Taciturne : Kleasure to Pill [Synderesis 007] Exogyne [Synderesis 008]

Taciturne owes his legendary status in some underground hardcore circles mainly to his early releases on Fischkopf and successor label Blut, and for those who followed his projects more closely, also for obscure CDR releases in the Old Bullschitt Series and elsewhere, not to mention the even more obscure activities in the hazy context of the Gigabrother website. After temporarily killing off the Taciturne project (by “suicide”), Jörg Buchholz went into the rabbit hole of dark ambient and black metal,via the (T)Reue um (T)Reue outlets, but eventually resurfaced on the hardcore horizon with remastered re-releases of the old Taciturne records on the newly formed Synderesis label. Added to those were also some classic Mouse and No Name records from the Fischkopf/ Anticore days (which, dear reader, you should absolutely pick up if you can find them). Kleasure to Pill is a compilation of 90s material made during or around the sessions that produced the two Fischkopf releases, Potpourri and 6 Fragmente in der Chronologie des Wahnsinns, soon followed up by another volume titled Exogyne of ‘our odyssey through Taciturne’s Old Bullschitt classics’, presenting more mid-90s “thrash-speed-amigacore” from the same era. As the label claims: ‘14 testimonies that the 90s rocked, now for the first time on vinyl’.

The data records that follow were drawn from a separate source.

Relaxed structures from a DFT study of the gas-phase protolysis NbCl5 + CH3OH → Nb(CH3O)Cl4 + HCl

They can include metastable forms and fragments. Learned potentials proposed many of the starting structures.

A free molecule (1 C, 4 Cl, 3 H, 1 Nb and 1 O atoms, singlet), relaxed in ωB97X-D3(BJ):
10
pbc="F F F"
Nb -0.245 0.453 1.223
C 0.259 -0.518 -1.752
H 0.977 -1.311 -1.484
H 0.733 0.207 -2.431
H -0.626 -0.959 -2.235
O -0.138 0.143 -0.577
Cl 0.438 2.606 1.048
Cl -2.489 0.112 1.26
Cl -0.177 0.543 3.546
Cl 1.268 -1.275 1.401

The reactants' complex (1 C, 5 Cl, 4 H, 1 Nb and 1 O atoms, singlet), relaxed in ωB97X-D3(BJ):
12
pbc="F F F"
Nb -0.124 0.409 1.432
Cl 2.065 0.805 0.843
Cl -2.321 -0.382 1.344
Cl -0.238 1.549 3.354
Cl 0.497 -1.611 2.343
Cl -0.781 2.176 0.074
C 0.403 -0.343 -1.82
H 0.313 -1.177 -2.529
H 1.46 -0.1 -1.664
H -0.134 0.544 -2.185
O -0.123 -0.757 -0.544
H -1.017 -1.113 -0.648

Relaxed structures: Hf2TiSe6

In Hf2TiSe6, every Se atom was replaced by S or Te. Each began in the structure of Hf2TiSe6, and the atoms and the lattice relaxed within its symmetry.

Hf2TiSe6 (C2/m), relaxed in r2SCAN+D3(BJ) (VASP):
{"group": "C2/m", "cell": {"a": 13.848, "b": 3.685, "c": 8.858, "beta": 106.57}, "sites": [["Hf", "4i", 0.1657, 0.5, 0.3293], ["Se", "4i", 0.0244, 0, 0.2986], ["Se", "4i", 0.134, 0.5, 0.0216], ["Se", "4i", 0.1922, 0.5, 0.6402], ["Ti", "2a", 0, 0, 0]]}

Hf2TiS6 (C2/m), relaxed in r2SCAN+D3(BJ) (VASP):
{"group": "C2/m", "cell": {"a": 13.151, "b": 3.556, "c": 8.465, "beta": 105.53}, "sites": [["Hf", "4i", 0.1658, 0.5, 0.3283], ["S", "4i", 0.0261, 0, 0.2955], ["S", "4i", 0.1316, 0.5, 0.0223], ["S", "4i", 0.1939, 0.5, 0.6379], ["Ti", "2a", 0, 0, 0]]}

Hf2TiTe6 (C2/m), relaxed in r2SCAN+D3(BJ) (VASP):
{"group": "C2/m", "cell": {"a": 15.042, "b": 3.902, "c": 9.521, "beta": 108.01}, "sites": [["Hf", "4i", 0.1657, 0.5, 0.3305], ["Te", "4i", 0.0225, 0, 0.3026], ["Te", "4i", 0.1369, 0.5, 0.0209], ["Te", "4i", 0.1902, 0.5, 0.643], ["Ti", "2a", 0, 0, 0]]}

Hf2TiS6 (C2/m), held on the lattice of Hf2TiSe6, relaxed in r2SCAN+D3(BJ) (VASP):
{"group": "C2/m", "cell": {"a": 13.848, "b": 3.685, "c": 8.857, "beta": 106.57}, "sites": [["Hf", "4i", 0.1662, 0.5, 0.328], ["S", "4i", 0.0336, 0, 0.2884], ["S", "4i", 0.1249, 0.5, 0.0295], ["S", "4i", 0.2011, 0.5, 0.6308], ["Ti", "2a", 0, 0, 0]]}

Hf2TiS6 (C2/m), held on the lattice of Hf2TiSe6, relaxed in rev-vdW-DF2 (VASP):
{"group": "C2/m", "cell": {"a": 13.791, "b": 3.67, "c": 8.816, "beta": 106.49}, "sites": [["Hf", "4i", 0.1661, 0.5, 0.3277], ["S", "4i", 0.0319, 0, 0.2898], ["S", "4i", 0.126, 0.5, 0.0275], ["S", "4i", 0.1995, 0.5, 0.6323], ["Ti", "2a", 0, 0, 0]]}

O 8.276 4.705 5.477
O 12.648 10.179 5.534
O 2.439 1.667 5.635
In 4.514 1.228 5.716
Ga 1.052 4.777 5.662
In 4.484 6.126 5.683
Ga 6.027 9.493 5.722
O 9.68 10.545 5.745
O 11.057 5.562 5.971
Ga 6.77 3.758 6.069
Zn 9.272 6.332 6.221
O 10.316 0.153 6.289
In 11.485 11.567 6.376
O 2.712 4.557 6.47
O 4.38 10.065 6.458
O 13.017 0.255 6.552
Ga 11.514 1.647 6.693
Zn 8.889 9.19 6.712
O 0.146 3.632 6.838
O 2.49 12.201 6.755
O 5.681 4.959 6.942
O 3.453 7.151 7.13
O 10.411 3.304 7.171
Zn 1.863 2.708 7.254
O 7.038 9.409 7.274
O 7.449 2.586 7.476
O 9.458 7.658 7.557
Ga 3.628 8.884 7.605
O 4.731 1.284 7.771
In 11.924 4.885 7.812
O 0.482 6.269 7.948
O 1.861 9.243 7.996
Zn 1.43 11.112 7.985
Ga 8.941 3.383 8.256
In 2.543 5.641 8.303
O 12.582 11.488 8.33
O 11.622 1.356 8.474
O 8.3 5.09 8.495
Ga 13.037 0.2 8.649
O 1.436 1.42 8.742
Ga 6.206 1.891 8.71
Ga 0.758 7.947 8.655
In 6.241 5.493 8.832
Ga 9.016 6.715 9.049
Ga 6.6 8.952 8.993
In 3.416 0.341 9.099
O 4.742 8.874 9.106
O 10.81 5.851 9.226
O 2.468 3.767 9.311
O 7.174 7.258 9.427
O 5.875 3.541 9.512
O 4.303 5.799 9.624
O 12.472 8.642 9.566
O 2.019 12.035 9.69
O 4.72 11.938 9.785
O 9.289 2.713 9.94
O 7.001 0.712 9.953
O 1.886 7.002 9.96
Zn 12.218 10.619 10.045
Ga 1.123 2.739 10.125
O 12.551 3.517 10.154
Ga 4.161 3.777 10.16
Ga 11.454 7.257 10.205
O 7.484 10.008 10.276
O 9.715 7.808 10.434
O 12.54 0.231 10.513
O 4.189 1.806 10.502
In 11.201 1.854 10.462
In 3.771 7.796 10.609
Ga 3.419 11.01 10.762
Ga 8.073 1.794 10.977
Ga 9.076 9.394 11.047
O 2.508 9.451 11.003
O 10.401 10.701 11.009
In 6.335 11.753 11.045
Ga 1.09 6.462 11.539
O 12.373 6.447 11.551
O 1.494 1.938 11.713
In 0.994 12.91 11.743
O 0.006 10.947 11.759
O 9.585 1.041 11.877
O 4.179 4.244 11.921
O 4.908 10.276 11.86
Zn 9.705 12.263 11.933
Ga 5.111 1.721 12.077
O 6.828 2.495 12.147
In 12.272 4.374 12.143
O 1.223 4.725 12.064
O 2.882 12.158 12.161
O 4.7 7.423 12.383
H 6.841 9.211 12.494
O 7.843 11.954 12.512
O 11.721 2.398 12.624
In 1.262 9.573 12.712
O 5.532 0.002 12.818
Ga 4.978 5.644 12.815
O 1.8 7.545 12.776
O 9.081 8.898 12.832
Zn 11.542 10.366 12.82
In 2.425 3.367 13.048
O 6.832 5.586 12.973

The packaging of the latter companion piece shows a détournement of the cover for Jean Michel Jarre’s Oxygène (with inspiration credits going to Michel Granger) and an Amiga computer ad on the back side adorned with many label logos and references, providing context… Both should be picked up by the fans of the old Fischkopf records and the wider Amigacore appreciation circles without hesitation.

C Mantle: Anatomically Correct [Acre Recordings ACRELP10]

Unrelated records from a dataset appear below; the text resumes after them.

Relaxed surfaces of Er6Si14Ir14CaSr (Pmm2)

Miller indices refer to the conventional cell with roughly a = 4.1 Å, b = 4.1 Å, c = 37.1 Å. A slab's termination, or an adsorbate's site, needn't be the most stable one. Unless it was free, the lattice is the bulk crystal's, which may come from another functional.

A (001) slab (2 Ca, 12 Er, 28 Ir, 28 Si and 2 Sr atoms), relaxed in r2SCAN with the first 56 atoms held:
72
Lattice="5.7449 0 0 0.021 5.7448 0 0 0 52.2008" pbc="T T F"
Si 2.872 0 12.431
Si 0.011 2.872 12.431
Ir 1.441 1.436 13.583
Ir 4.324 4.309 13.583
Ca 4.314 1.436 14.764
Ca 1.452 4.309 14.764
Si 1.441 1.436 15.994
Si 4.324 4.309 15.994
Ir 0 0 17.316
Ir 2.872 0 17.339
Ir 0.011 2.872 17.339
Ir 2.883 2.872 17.316
Si 4.314 1.436 18.531
Si 1.452 4.309 18.531
Er 1.441 1.436 19.774
Er 4.324 4.309 19.774
Si 4.314 1.436 20.936
Si 1.452 4.309 20.936
Ir 0 0 22.198
Ir 2.872 0 22.197
Ir 0.011 2.872 22.197
Ir 2.883 2.872 22.198
Si 1.441 1.436 23.472
Si 4.324 4.309 23.472
Er 4.314 1.436 24.654
Er 1.452 4.309 24.654
Si 1.441 1.436 25.859
Si 4.324 4.309 25.859
Ir 0 0 27.123
Ir 2.872 0 27.124
Ir 0.011 2.872 27.124
Ir 2.883 2.872 27.123
Si 4.314 1.436 28.386
Si 1.452 4.309 28.386
Er 1.441 1.436 29.581
Er 4.324 4.309 29.581
Si 4.314 1.436 30.778
Si 1.452 4.309 30.778
Ir 0 0 32.041
Ir 2.872 0 32.039
Ir 0.011 2.872 32.039
Ir 2.883 2.872 32.041
Si 1.441 1.436 33.304
Si 4.324 4.309 33.304
Er 4.314 1.436 34.511
Er 1.452 4.309 34.511
Si 1.441 1.436 35.692
Si 4.324 4.309 35.692
Ir 0 0 36.963
Ir 2.872 0 36.966
Ir 0.011 2.872 36.966
Ir 2.883 2.872 36.963
Si 4.314 1.436 38.229
Si 1.452 4.309 38.229
Er 1.441 1.436 39.39
Er 4.324 4.309 39.39
Sr 2.268 3.489 7.861
Ir 0.944 0.888 9.081
Ir 4.874 4.804 9.081
Si 2.949 0.111 9.951
Si 5.644 2.797 9.951
Er 0 0 11.479
Er 2.886 2.87 11.472
Si 4.314 1.436 40.649
Si 1.452 4.309 40.625
Ir 0.017 2.879 41.844
Ir 2.876 2.879 41.848
Ir 0.028 5.738 41.848
Ir 2.887 5.738 41.844
Si 1.441 1.436 43.121
Si 4.324 4.309 43.121
Sr 4.314 1.436 44.423

A (113) slab (4 Ca, 24 Er, 56 Ir, 56 Si and 4 Sr atoms), relaxed in r2SCAN with the first 54 atoms held:
144
Lattice="5.7449 0 0 -2.8409 37.7962 0 0 0 26.5978" pbc="T T F"
Ca 1.389 0.434 11.319
Er -1.463 25.721 11.34
Si 4.261 1.632 11.599
Ir -0.042 8 11.615
Ir 2.83 7.998 11.615
Si 4.272 14.352 11.628
Si 1.41 26.934 11.624
Si 2.851 33.379 11.658
Er 1.399 15.516 11.9
Er -0.021 34.486 11.917
Si 1.389 4.102 12.178
Si 4.272 16.681 12.173
Ir -0.032 23.033 12.185
Ir 2.841 23.031 12.185
Si -1.463 29.411 12.204
Si 2.851 35.631 12.185
Er 4.261 5.312 12.461
Sr 1.41 30.698 12.505
Si 1.389 6.443 12.726
Ir -0.042 12.795 12.738
Ir 2.83 12.796 12.738
Si 1.399 19.141 12.749
Ir -1.463 31.891 12.784
Er -1.473 20.316 13.024
Ir -0.053 2.614 13.304
Ir 2.82 2.592 13.299
Si 4.261 8.912 13.304
Si 1.399 21.466 13.293
Ir -0.032 27.766 13.294
Ir 2.841 27.782 13.297
Er 1.389 10.064 13.574
Si 4.261 11.237 13.848
Ir -1.463 36.426 13.846
Ir -0.042 17.583 13.859
Ir 2.83 17.582 13.859
Si -1.473 23.936 13.872
Er 1.399 25.066 14.137
Ca 1.41 37.576 14.116
Si 1.378 0.977 14.396
Ir -0.053 7.344 14.412
Ir 2.82 7.345 14.412
Si 1.389 13.697 14.424
Si -1.473 26.279 14.42
Si -0.032 32.724 14.454
Er 4.261 14.861 14.697
Er 2.841 33.831 14.714
Si 4.251 3.447 14.974
Si 1.389 16.026 14.97
Ir -0.042 22.376 14.982
Ir 2.83 22.379 14.982
Si 1.399 28.756 15
Si -0.032 34.976 14.982
Er 1.378 4.657 15.258
Sr -1.473 30.043 15.302
Si 4.266 10.21 7.709
Ir 0.062 28.94 7.8
Ir 2.787 28.933 7.799
Er 1.395 11.302 8.178
Si 4.267 12.466 8.338
Si -1.452 25.206 8.28
Ir 1.436 0.029 8.376
Ir -0.027 18.852 8.413
Ir 2.83 18.85 8.413
Ca 4.27 1.136 8.536
Er 1.413 26.518 8.563
Si -1.447 27.551 8.816
Ir -0.055 8.798 8.879
Ir 2.841 8.799 8.879
Si 1.397 15.058 8.885
Si 0.156 34.08 8.869
Si 1.368 2.22 8.951
Er 4.272 16.366 9.135
Si 1.435 30.094 9.341
Sr -1.443 31.381 9.254
Er 2.921 35.287 9.288
Si 4.258 4.807 9.449
Si 1.4 17.332 9.405
Ir -0.008 23.83 9.448
Ir 2.833 23.841 9.449
Si 0.013 36.317 9.358
Te -6.08 -12.856 13.605
Te -2.021 -12.821 13.623
Te -8.107 -9.326 13.593
Te -4.046 -9.334 13.599
Te 0.005 -9.34 13.622
Te -1.984 -5.837 13.628
Al -6.071 -10.505 14.85
Al -6.094 -17.546 14.899
Al -8.082 -14.032 14.897
Al -4.04 -14.019 14.861
Al -2.016 -10.496 14.893
Al -4.035 -6.991 14.853
Al -2.008 -3.475 14.852
Ge -6.075 -17.523 17.346
Ge -8.079 -14.01 17.34
Ge -4.034 -13.995 17.316
Ge -6.064 -10.484 17.309
Ge -2.01 -10.479 17.342
Ge -4.035 -6.968 17.308
Ge -2.009 -3.461 17.309
Ge -1.989 -15.182 18.145
Ge -8.073 -11.666 18.141
Ge -6.039 -8.153 18.142
Ge -6.031 -15.186 18.162
Ge -4.023 -11.665 18.157
Ge 0.033 -11.68 18.166
Ge -1.99 -8.143 18.16
Al -8.077 -18.685 20.615
Al -6.036 -15.173 20.609
Al -1.986 -15.168 20.601
Al -8.068 -11.652 20.591
Al -4.023 -11.648 20.61
Al -6.037 -8.135 20.591
Al -1.982 -8.126 20.608
Te -8.066 -16.339 21.869
Te -4.005 -16.347 21.872
Te -6.043 -12.83 21.869
Te -1.985 -12.829 21.872
Te -8.052 -9.313 21.854
Te -4.005 -9.3 21.865
Te -1.971 -5.784 21.871

One interstitial Ge atom (Al28Ge29Te28, charge -2), relaxed in r2SCAN+rVV10:
85
Lattice="-8.1159 -7.0285 0 2.029 -10.5428 0 -2.029 -3.5143 23.6523" pbc="T T T"
Te -6.072 -15.276 1.591
Te -0.058 -11.766 1.597
Te -2.048 -8.183 1.599
Te -4.098 -11.743 1.662
Te -6.095 -8.239 1.666
Te -4.077 -4.714 1.676
Te -0.011 -4.696 1.661
Al -6.158 -17.624 2.849
Al -2.062 -10.521 2.848
Al -4.093 -14.09 2.929
Al -6.117 -10.565 2.95
Al -4.08 -7.054 2.941
Al 0.014 -7.076 2.854
Al -2.058 -3.536 2.934
Ge -6.18 -17.639 5.278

C Mantle has been around for a while, co-running Acre Recordings and releasing quite a few digital released on that label and elsewhere since around 2010. Before that there was even a split EP on vinyl with Skeetaz on the other side, but it’s been mostly digital stuff – until there were two notable releases on Cathartic Noize Experience and Underground Perversions in 2018 and 2020 respectively, which were more geared towards the speedcore audience and contained some excellent tracks. Back on Acre, C Mantle returns to a heterogeneous mix of slower beats, abstract electonica and some kind of industrial electro, on double vinyl and all in a deluxe gatefold packaging, plus a printed insert. In my opinion the tracks get better throughout the album as they get darker and a bit heavier. The vinyl edition is limited to just 100 copies and can be expected to be sold out by the time this issue of datacide hits the streets, but you never know these days, you might still be able to pick one up somewhere…

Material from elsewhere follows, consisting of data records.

Relaxed structures: P6/mmm YSi2(10-10) on Fm-3m Ba2MgWO6(100)

2 cells of YSi2(10-10) on 1 of Ba2MgWO6(100), with [1-21-3] along [011]; the film is strained by +1.6% and −0.7% in the plane and +0.1% along its normal. The learned potential PET-MAD placed the film on the substrate, for up to three pairs of terminations. DFT then relaxed up to 6 Å on each side of the interface, with the rest of the substrate held and the rest of the film rigid, and the same atoms of each slab alone.

The interface (10 Ba, 5 Mg, 30 O, 16 Si, 5 W and 8 Y atoms), relaxed in r2SCAN+rVV10:
74
Lattice="5.7104 0 0 0 5.7104 0 0 0 46.08" pbc="T T F"
O 5.702 5.709 6.566
Ba 0.002 2.854 6.749
Ba 2.865 0.004 6.75
O 2.856 2.852 6.778
Mg 0 0 8.61
O 1.496 1.495 8.704
O 4.215 1.493 8.705
W 2.856 2.856 8.709
O 1.496 4.214 8.702
O 4.217 4.213 8.702
O 2.856 2.855 10.641
Ba 2.857 0.002 10.737
Ba 0 2.856 10.737
O 0.001 5.708 10.829
W 0 0 12.751
O 1.365 1.365 12.751
O 4.346 1.365 12.751
Mg 2.855 2.855 12.751
O 1.365 4.346 12.751
O 4.346 4.346 12.751
O 0 0 14.681
Ba 2.855 0 14.77
Ba 0 2.855 14.77
O 2.855 2.855 14.859
Mg 0 0 16.789
O 1.49 1.49 16.789
O 4.22 1.49 16.789
W 2.855 2.855 16.789
O 1.49 4.22 16.789
O 4.22 4.22 16.789
O 2.855 2.855 18.719
Ba 2.855 0 18.808
Ba 0 2.855 18.808
O 0 0 18.897
W 0 0.001 20.817
O 1.363 1.363 20.842
O 4.349 1.363 20.824
O 1.363 4.349 20.825
O 4.348 4.348 20.843
Mg 2.856 2.856 20.863
O 0.001 0.001 22.751
Ba 2.856 0.001 22.875
Ba 0.001 2.857 22.875
O 2.856 2.856 23.001
Mg 0.001 0.002 24.744
O 4.294 1.42 24.764
O 1.419 4.295 24.764
O 1.505 1.507 25.04
W 2.856 2.857 24.982
O 4.207 4.208 25.04
Si 4.285 1.428 26.559
Si 1.426 4.286 26.559
Y 1.415 1.416 27.569
Y 4.299 4.301 27.569
Si 4.265 1.455 28.985
Si 1.449 4.272 28.985
Si 5.709 0.005 30.11
Si 2.854 2.861 30.192
Y 2.853 0.008 31.395
Y 5.709 2.864 31.395
Si 5.708 0.01 32.494
Si 2.853 2.865 32.494
Si 4.279 1.437 33.676
Si 1.424 4.293 33.676
Y 1.424 1.437 34.783
Y 4.279 4.292 34.783
Si 4.281 1.436 35.986
Si 1.426 4.291 35.986
Si 0.007 0.017 37.191
Si 2.863 2.872 37.191
Y 2.853 0.018 38.377
Y 5.709 2.873 38.377
Si 5.703 0.019 39.465
Si 2.848 2.874 39.465

The strained slab of P6/mmm YSi2(10-10) alone (16 Si and 8 Y atoms), relaxed in r2SCAN+rVV10:
24
Lattice="5.7104 0 0 0 5.7104 0 0 0 25.92" pbc="T T F"
Si 4.297 1.46 6.624
Si 1.442 4.315 6.624
Y 1.442 1.46 7.755
Y 4.298 4.315 7.755
Si 4.298 1.46 8.889
Si 1.443 4.316 8.889
Si 0.013 0.031 10.077
Si 2.868 2.886 10.077
Y 2.869 0.031 11.285
Y 0.014 2.886 11.285
Si 0.015 0.031 12.369
Si 2.87 2.886 12.369
Si 4.297 1.458 13.551
Si 1.442 4.314 13.551
Y 1.442 1.458 14.658
Y 4.297 4.313 14.658
Si 4.298 1.457 15.862
Si 1.443 4.312 15.862
Si 0.025 0.037 17.066
Si 2.88 2.893 17.066
Y 2.871 0.039 18.253
Y 0.016 2.894 18.253
Si 0.01 0.04 19.34
Si 2.865 2.895 19.34

The interface (10 Ba, 5 Mg, 30 O, 16 Si, 5 W and 8 Y atoms), relaxed in r2SCAN+rVV10:
74
Lattice="5.7104 0 0 0 5.7104 0 0 0 48" pbc="T T F"
O 1.333 1.329 7.3
O 4.382 1.331 7.307
Mg 2.857 2.856 7.318
O 1.334 4.377 7.305
O 4.381 4.378 7.304
W 0.002 5.709 7.481
Ba 2.858 0.002 9.26
Ba 0.002 2.855 9.262
O 0.004 5.709 9.311
O 2.855 2.853 9.403
O 1.493 1.492 11.344
O 4.216 1.49 11.345
W 2.855 2.855 11.338
O 1.493 4.217 11.344
O 4.219 4.215 11.343
Mg 5.71 5.71 11.393
O 2.855 2.855 13.274
Ba 2.855 0 13.362
Ba 0 2.855 13.362
O 0 0 13.451
W 0 0 15.381
O 1.365 1.365 15.381
O 4.346 1.365 15.381
Mg 2.855 2.855 15.381
O 1.365 4.346 15.381
O 4.346 4.346 15.381
O 0 0 17.311
Ba 2.855 0 17.4
Ba 0 2.855 17.4
O 2.855 2.855 17.489
Mg 0 0 19.419
O 1.49 1.49 19.419
O 4.22 1.49 19.419
W 2.855 2.855 19.419
O 1.49 4.22 19.419
O 4.22 4.22 19.419
O 2.855 2.855 21.347
Ba 2.856 0 21.438
Ba 0 2.856 21.438
O 0.001 0.001 21.525
W 0.001 0.001 23.467
O 1.374 1.373 23.478
O 4.339 1.374 23.479
Mg 2.856 2.856 23.466
O 1.374 4.338 23.48
O 4.339 4.338 23.476
O 5.71 0 25.335
Ba 2.857 0.001 25.497
Ba 0.002 2.857 25.497
O 2.858 2.857 25.767
Si 2.86 2.857 27.522
Si 0.011 0.007 28.041
Y 2.868 0.007 29.212
Y 0.012 2.863 29.212
Si 2.868 2.863 30.078
Si 0.013 0.008 30.343
Si 4.248 1.483 31.435
Si 1.488 4.242 31.435
Y 1.435 1.43 32.63
Y 4.3 4.295 32.63
Si 4.295 1.435 33.747
Si 1.44 4.29 33.747
Si 0.012 0.007 34.929
Si 2.867 2.863 34.929
Y 2.867 0.007 36.036
Y 0.012 2.862 36.036
Si 0.013 0.006 37.24
Si 2.868 2.861 37.24
Si 4.305 1.442 38.445
Si 1.45 4.297 38.445
Y 1.441 1.443 39.631
Y 4.296 4.298 39.631
Si 4.29 1.444 40.718
Si 1.435 4.299 40.718

The interface (10 Ba, 5 Mg, 30 O, 16 Si, 5 W and 8 Y atoms), relaxed in r2SCAN+rVV10:
74
Lattice="5.7104 0 0 0 5.7104 0 0 0 48" pbc="T T F"
O 2.858 2.857 6.512
Ba 5.708 2.857 6.647
W 2.856 2.855 8.338
O 1.432 1.504 8.402
O 4.282 1.503 8.404
O 1.432 4.206 8.404
O 4.281 4.206 8.403
Mg 0.001 0 8.632
O 2.857 2.855 10.326
Ba 2.855 0 10.401
Ba 0 2.856 10.488
O 0 5.708 10.592
W 0 0 12.507
O 1.365 1.365 12.507
O 4.346 1.365 12.507
Mg 2.855 2.855 12.507
O 1.365 4.346 12.507
O 4.346 4.346 12.507
O 0 0 14.437
Ba 2.855 0 14.526
Ba 0 2.855 14.526
O 2.855 2.855 14.614
Mg 0 0 16.545
O 1.49 1.49 16.545
O 4.22 1.49 16.545
W 2.855 2.855 16.545
O 1.49 4.22 16.545
O 4.22 4.22 16.545
O 2.855 2.855 18.475
Ba 2.855 0 18.564
Ba 0 2.855 18.564
O 0 0 18.652
W 0 0 20.582
O 1.365 1.365 20.582
O 4.346 1.365 20.582
Mg 2.855 2.855 20.582
O 1.365 4.346 20.582
O 4.346 4.346 20.582
O 0 5.71 22.508
Ba 0.001 2.854 22.598
O 2.856 2.854 22.736
Ba 2.856 5.71 22.689
Mg 0.001 5.709 24.502
O 1.463 1.51 24.646
O 4.25 1.511 24.65
O 4.25 4.197 24.647
W 2.857 2.854 24.65
O 1.462 4.196 24.651
Ba 0.002 2.852 26.505
O 2.857 2.852 26.636
Si 2.859 2.843 28.364
Si 0.01 5.7 28.678
Y 2.866 5.699 29.795
Y 0.011 2.843 29.976
Si 2.867 2.844 30.852
Si 0.011 5.699 30.961
Si 4.251 1.422 32.127
Si 1.479 4.262 32.127
Y 1.428 1.412 33.32
Y 4.304 4.272 33.32
Si 4.294 1.414 34.435
Si 1.439 4.269 34.435
Si 2.866 2.841 35.616
Si 0.011 5.697 35.616
Y 0.011 2.841 36.724
Y 2.866 5.696 36.724
Si 2.867 2.84 37.927
Si 0.012 5.695 37.927
Si 4.304 1.421 39.132
Si 1.449 4.276 39.132
Y 1.44 1.422 40.318
Y 4.295 4.277 40.318
Si 4.289 1.423 41.405
Si 1.434 4.278 41.405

C Mantle : All Colours Are Beautiful [Cathartic Noize Experience, X-013]

Availability issues might be even worse with this 2018 release on Cathartic Noize Experience, also limited to just 100 copies. Here Mantle is providing 5 relentless tracks of the psychedelic morphic speedcore variety – still with a very sharp edge here – favoured by the label. Let’s hope there will be more soon!